Editorial: Tennant for U.S. Senate
In her campaign to succeed Sen. Jay Rockefeller, D-W.Va., Secretary of State Natalie Tennant has two unknown rivals in the May 13 primary election. She should win the Democratic nomination easily, and doesn’t need any newspaper endorsements. But we endorse her anyway, because she’s a bright facet in West Virginia’s political scene.
We think Tennant would be a refreshing addition to the U.S. Senate — certainly preferable to another Republican serving the privileged 1 percent, narrow right-wing causes and polluting industries. If the GOP gains more control over Congress, hope for humane American programs helping average families will be lost.
Tennant grew up on a Marion County farm, in a family of teachers. Both her parents and five siblings taught school. Her father sold cows to send her to West Virginia University, where she broke family tradition and studied broadcast journalism. (She also was the first female to serve as the Mountaineer mascot.)
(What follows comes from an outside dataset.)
Relaxed structures: GaSb

In GaSb, one Sb atom in 16 was replaced by S, As or Sn. All runs used one cell of 32 atoms, in which the atoms and the lattice relaxed.

As substituting for Sb in GaSb (F-43m), 1 in 16, relaxed in PBEsol:
{"group": "I-43m", "cell": {"a": 12.169}, "sites": [["As", "2a", 0, 0, 0], ["Ga", "8c", 0.1184, 0.1184, 0.8816], ["Ga", "24g", 0.125, 0.3739, 0.6261], ["Sb", "6b", 0, 0, 0.5], ["Sb", "24g", 0, 0.248, 0.248]]}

After graduating in 1991, she was a news reporter for WBOY-TV in Clarksburg, then WCHS-TV in Charleston. She married state Sen. Erik Wells, D-Kanawha, and they have a daughter. They formed a small video and media firm. His legislative work was interrupted while he served in Afghanistan as a Navy lieutenant commander.
She entered politics and was elected secretary of state in 2008, then re-elected in 2012. She has performed well in the record-keeping office that also governs elections and charities. She managed so frugally and settled lawsuits so cheaply that she returned $3 million to the state general fund last fall. Her biography says she “has more investigations and convictions for election law violations than any other secretary in West Virginia’s history.”
Tennant would be an appealing West Virginian in the U.S. Senate. We hope she gets there.